T.J. Simers asked Sandy Koufax where he’d been, said Koufax could have made millions off his name, hammered home the point.

“Where did you go for 45 years?” Simers asked Koufax.

“Went home,” Koufax said.

“This is going to be a short program,” Simers said.

It wasn’t.

Dodgers Manager Joe Torre and Koufax, the little-seen but much-remembered Dodgers’ Hall of Fame pitcher, shared a stage Saturday night at the Nokia Theatre LA Live. Los Angeles Times Page 2 columnist Simers hosted an evening of story-sharing that lasted 90 minutes and was done to benefit Torre’s Safe at Home charity dedicated helping abused children.

Mostly Koufax answered questions that were designed to nudge him into telling stories, but the 74-year-old didn’t need much prodding.

For example, during his rookie season in Brooklyn, Koufax said, he wasn’t popular in the clubhouse.

“I got a $14,000 bonus,” Koufax said. “I was 19 years old and got invited to every poker game. That was it. I was not really welcomed in the clubhouse at the start. I was a kid with no experience, I’d probably pitched five times in my life and I’m taking a roster spot for a team trying to make the playoffs.”

The coolest moment might have been when Dodgers pitcher Clayton Kershaw held his hand palm-to-palm against Koufax’s hand and Kershaw’s hand disappeared, swallowed up by the massive Koufax paw.

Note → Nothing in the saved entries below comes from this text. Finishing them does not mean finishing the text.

- NbW intermetallic (Cmmm), at 6 GPa: revPBE calculated band gap 0.00 eV
- hafnium zirconium titanium oxide (Hf2ZrTiO8) (P-42m): HSE03 calculated band gap 4.91 eV
- TiPtS2Se2 (P2/m): rev-vdW-DF2 (remark: doubtful: the gap is so narrow that the bands may be crossed or inverted) calculated band gap 0.08 eV
- geikielite (magnesium titanate): GGA-PBE calculated band gap 3.54 eV [observed: band gap 3.7 eV (298 K)]
- GeSb2S2Te2 (R3m), +3% biaxial strain in the (0001) plane: HSE06 calculated band gap 0.74 eV
- barium hafnium zirconium oxide (Ba2HfZrO6) (P4/mmm), +4.5% uniaxial strain along [100], other dimensions held: HSE06@PBE calculated band gap 4.83 eV
- zinc germanium nitride (R-3m), +1% biaxial strain in the (10-10) plane: r²SCAN calculated band gap 1.09 eV [observed: unstrained ZnGeN2 (Pna21): band gap 3.2 eV (powder, diffuse reflectance at room temperature)]
- WMoSSe3 (P3m1), -1% uniaxial strain along [11-20]: GW (G0W0 from LDA) (remark: doubtful) calculated band gap 1.08 eV
- lanthanum yttrium aluminum oxide (LaYAl2O6) (I-42m), -3% biaxial strain in the (001) plane: HSE06@PBE calculated band gap 5.12 eV
- aluminum nitride, +2.4% biaxial strain in the (11-20) plane, other dimensions held: GGA-PBEsol calculated band gap 3.76 eV [observed: unstrained AlN (hexagonal, P63mc): band gap 6.28 eV (0 K)]
- HfTiN (Cmmm), +1.5% biaxial strain in the (001) plane: rVV10 calculated band gap 0.00 eV
- hexagonal cadmium selenide, +1.6% biaxial strain in the (11-20) plane, other dimensions held: HSE06@PBE calculated band gap 1.30 eV [observed: unstrained CdSe (hexagonal, P63mc): band gap 1.7 eV]
- Hf2SiN4 (I-42d): HSE06@PBE calculated band gap 2.73 eV
- double perovskite Ba2MgWO6 (Fm-3m), -1.5% uniaxial strain along [001]: PBE0@PBE calculated band gap 5.24 eV
- PdCoOTe (R3m), on the lattice of PdCoOSe: GGA-PBE calculated band gap 0.00 eV
- NbW3S4Se4 (Pm): LDA calculated band gap 0.00 eV
- cesium selenide, 2D form: LDA calculated band gap 1.18 eV
- ZrHfSe2Te2, sheet, on the lattice of ZrTiSe2Te2: HSE06 calculated band gap 0.00 eV
- cuprite (cuprous oxide), +1.6% biaxial strain in the (001) plane: GGA-PBEsol calculated band gap 0.45 eV [observed: unstrained Cu2O (cuprite, Pn-3m): band gap 2.17 eV]
- LuCuSn intermetallic (P63mc), +1.6% biaxial strain in the (10-10) plane, other dimensions held: SCAN calculated band gap 0.00 eV
- barium calcium titanium oxide (BaCaTi2O6) (P4mm), -1.5% biaxial strain in the (001) plane: MS2 calculated band gap 2.05 eV
- aluminum phosphate (I-4): GGA-PBE calculated band gap 5.67 eV [observed: AlPO4 (phase not stated): optical gap 8.1 eV]
- Te3O4 (Pmmm): PBE+D3(BJ) (remark: doubtful: the gap is so narrow that the bands may be crossed or inverted) calculated band gap 0.04 eV
- SnGeO2 (P4/nmm): HSE06@PBE calculated band gap 0.94 eV
- LiNi3Cu3Sn (Amm2): r²SCAN calculated band gap 0.00 eV
- B-niobium pentoxide, +1.6% uniaxial strain along [010]: r²SCAN calculated band gap 3.07 eV [observed: unstrained Nb2O5 (phase not stated): band gap 3.49 eV (approximate)]
- ordered AlP0.5As0.5 (R3m), +2.4% biaxial strain in the (0001) plane, other dimensions held: HSE06@PBE calculated band gap 2.14 eV
- Pb6OTe5 (C2/m): GGA-PBE calculated band gap 0.62 eV
- Mg2HfSiO6 (R3), +2.4% uniaxial strain along [0001]: GGA-PBEsol calculated band gap 4.68 eV
- gallium lutetium oxide (GaLuO3) (Imm2): GGA-PBEsol (remark: doubtful) calculated band gap 3.33 eV
- ordered HgS0.5Se0.5 (P3m1), +2% uniaxial strain along [0001], other dimensions held: PBE0 calculated band gap 0.51 eV
- calcium lead titanium oxide (CaPbTi2O6) (Pmm2), -1.5% uniaxial strain along [010]: GGA-PBEsol calculated band gap 2.36 eV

Then Koufax gave Kershaw a tip about throwing a curveball. “Your thumb gets in the way,” Koufax said.

Torre had memorably been quoted during last season’s playoffs as saying Kershaw would be the next Koufax, a comparison that seemed sacrilegious.

Angels owner Arte Moreno was among the sellout crowd of 7,100. Dodgers owner Frank McCourt wasn’t.

Koufax more than once rebutted the notion he had, as Simers said, dropped out of sight after retiring from baseball at the age of 30 after the 1966 season.

“I go to the Final Four every year,” Koufax said. “I go to golf tournaments and walk around if a friend is playing in it, the Super Bowl occasionally. I go to Dodger Stadium.”

Simers also played a game of fact or fiction with Koufax and when Simers asked Koufax if he agreed that the word “gentle” was a proper characterization, Koufax said, “It sure as [heck] isn’t gentle, especially when I was playing the game.”

The crowd roared.

The evening finished with an ungentle standing ovation. Koufax bowed his head and walked offstage. Again.